There is one common thread in every archive I browse, I constantly run across dead links. Long-dead links. Dead permalinks even. I have read that the average life-span of a web page is 100 days—I think that may be generous. What good is the wonderful archiving of modern weblog software if those archives become irrelevant less than a year after they’re written?

I think the answer lies in some kind of automatic archiving of all linked content. When you publish a new post an intelligent spider tied to your blog engine could go and grab the content of the page you link to and store it locally. Once a week the spider checks all links on your weblog and if the resource no longer exists it updates the link in the entry to point to the locally archived version. The local archive would have a disclaimer and a link to the original location of the resource, much like Google’s cache. The link in the entry could also be modified in some way, perhaps with a different CSS class or rel value than normal links. The engine could also alert you so you could be sure to be wary of that website or publisher in the future.

How hard would this be? I know there are copyright issues that I’m ignoring, but I don’t forsee that being something that would hold this back. I doubt copyright holders who can’t keep their URIs cool are going to devote many resources to tracking down blogs violating their missing content. Besides, this could be covered.

I could see this done as a centralized service, something like Technorati meets Furl, but that would really defeat the purpose. Decentralization is the path of the future.

10 replies on “Link Archiver”

  1. Like your own personal web.archive.org, that indexed resources at the time you linked to them. The Internet Archive is great, but it’s slow (in indexing and retrieving) and if you tied the solution to them you’d be putting all your eggs in one basket. Granted, it’s a good basket, but a distributed solution would be better.

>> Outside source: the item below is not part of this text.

Surrogate-model predictions

We ran surrogate HSE06 on diffusing Co interstitials in charge state 0 in Ga2O3 (β-phase) and found that its migration barrier is 0.14 eV. When substitutional Ti on the Zr site with Ti at a site normally held by Zr as its nearest neighbour in baddeleyite (ZrO2) is calculated with estimated HSE06 (remark: shallow levels aren't counted), the transition level above valence band (+1/0) is 0.45 eV. We ran estimated HSE06 on the Se_Si-Co_i complex in c-Si (remark: shallow levels aren't counted) and found that its transition level for +1/0 relative to the VBM is 1.02 eV. When interstitial Na with an interstitial Fe atom as its nearest neighbour in diamond is calculated with surrogate HSE06, the binding energy (positive if they attract) (Fermi level at the conduction band's bottom) is 2.44 eV. We ran estimated HSE06 on a Cu_La substitution paired with Li at an Al site in rhombohedral LaAlO3 in R-3c and found that its binding energy (positive if they attract) (Fermi level at the conduction band's bottom) is -0.31 eV. When lanthanum replacing a hafnium atom paired with an extra, interstitial nitrogen atom in m-HfO2 is calculated with ML-HSE06, the complex binding energy with E_F at mid-gap is 0.18 eV. We ran surrogate HSE06 on Cu atom at an interstitial site in charge state +2 in SiC (3C) and found that its energy barrier for diffusion (excluding formation) is 1.93 eV. When a defect pair of interstitial vanadium and In-site Ti in cubic In2O3 is calculated with estimated HSE06, the pairing energy for Ti_{In}^{1+} + vanadium_{i}^{2+} ⇌ (Ti_{In}-vanadium_{i})^{3+} (isolated defects minus complex) is -0.51 eV. We ran ML-estimated HSE06 on a complex of Sr substituting for Si and a V_N vacancy in β-Si3N4 and found that its binding energy with the Fermi level at the valence band's top is 2.91 eV. We ran ML-estimated HSE06 on Be on Ge's site next to Mg on Ge's site in quartz-type GeO2 and found that its charge-conserving binding energy for Be_Ge(0) + Mg_Ge(+2) → Be_Ge–Mg_Ge(+2) is 1.93 eV. When Si occupying one In site and P substituting for Zn side by side in InGaZnO4 in P2/m (an ordered alloy) is calculated with ML-HSE06 (remark: shallow levels aren't counted), the E(+4/+2) − E_VBM is 2.13 eV. We ran estimated HSE06 on Bi in interstitial configuration carrying total charge -1 in La2O3 (hexagonal) and found that its migration barrier is 0.7 eV. We ran ML-estimated r2SCAN on interstitial Ni atoms [+1] in Ge in Fd-3m (diamond-cubic) and found that its kinetic barrier to long-range diffusion is 0.13 eV. When a nearest-neighbor pair of a Zn_Y substitution and Sn on the Y site in cubic Y2O3 is calculated with ML-estimated HSE06 (remark: shallow levels aren't counted), the thermodynamic charge transition level (+2/+1) from the valence band is 0.68 eV. We ran surrogate HSE06 on a H_i interstitial beside a vacant Si site in α-quartz SiO2 (remark: shallow levels aren't counted) and found that its transition level above valence band (0/-1) is 3.12 eV. We ran ML-estimated HSE06 on substitutional vanadium on the Ge site next to substitutional P on the Ge site in zinc-blende Si0.5Ge0.5 (ordered alloy structure) and found that its E_b for P_Ge• + vanadium_Ge′ → (P_Ge–vanadium_Ge)× (isolated defects minus complex) is 0.43 eV. We ran estimated HSE06 on fluorine substituting for oxygen beside arsenic substituting for magnesium in MgO in Fm-3m and found that its complex binding energy for total charge +4 is -1.24 eV. When the first-neighbour pair formed by the Zr_Al substitutional defect and a single K interstitial in 2H-AlN is calculated with ML-predicted HSE06, the binding energy (positive if they attract) (Zr_Al(-1) + K_i(+1) → Zr_Al–K_i(0)) is 1.17 eV. We ran ML-HSE06 on a complex of the Nb-on-Ti substitution and the Fe_i defect at nearest-neighbour separation in anatase TiO2 in I41/amd (remark: shallow levels aren't counted) and found that its CBM-referenced depth of ε(+4/+3) is 2.17 eV. When Bi atom at an interstitial site in the +5 charge state in hafnon, HfSiO4 is calculated with ML-estimated r2SCAN, the long-range migration barrier is 1.6 eV. We ran ML-HSE06 on the N_O substitutional defect paired with S at a site normally held by O at nearest-neighbour distance in alpha-Al2O3 in R-3c and found that its binding energy (positive if they attract) (N_O(-1) + S_O(0) → N_O–S_O(-1)) is 0.03 eV. We ran surrogate HSE06 on the nearest-neighbour configuration of N on the Si sublattice and the Se_O substitutional defect in Si2N2O in Cmc21 (remark: shallow levels aren't counted) and found that its depth of the 0/-1 level below the CBM is 3.57 eV. When the 1NN complex of Sc substituting for Hf with Sc at a site normally held by Zr in HfZrO4 in Pc (an ordered alloy) is calculated with ML-estimated HSE06, the binding energy (positive if they attract) (Sc_Hf(+1) + Sc_Zr(0) → Sc_Hf–Sc_Zr(+1)) is 0.89 eV. We ran ML-HSE06 on an interstitial Cl atom and a vacancy left by a missing N atom side by side in wurtzite GaN (remark: shallow levels aren't counted) and found that its energy of the +2/+1 transition above the valence band top is 1.65 eV. We ran ML-HSE06 on Re substituting for Mo beside a P atom occupying a Mo site in bulk 2H-MoS2 and found that its binding energy (positive if they attract) (P_Mo(-1) + Re_Mo(+1) → P_Mo–Re_Mo(0)) is 0.38 eV.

  2. Much like Waypath, only distributed. Storing every bit of every post would become costly very quickly.
    Here is something I have been thinking about. If I own a blogroll (or something similar), I could archive the first 20 lines (or more lines, depending on the user) of every post from the blogs on my blogroll and make that a searchable part of my blog. With an interface into this archive having a common purpose (such as a published XMLRPC or REST method), searches could be tied together in p2p fashion (or even among blogs in the blogrolls)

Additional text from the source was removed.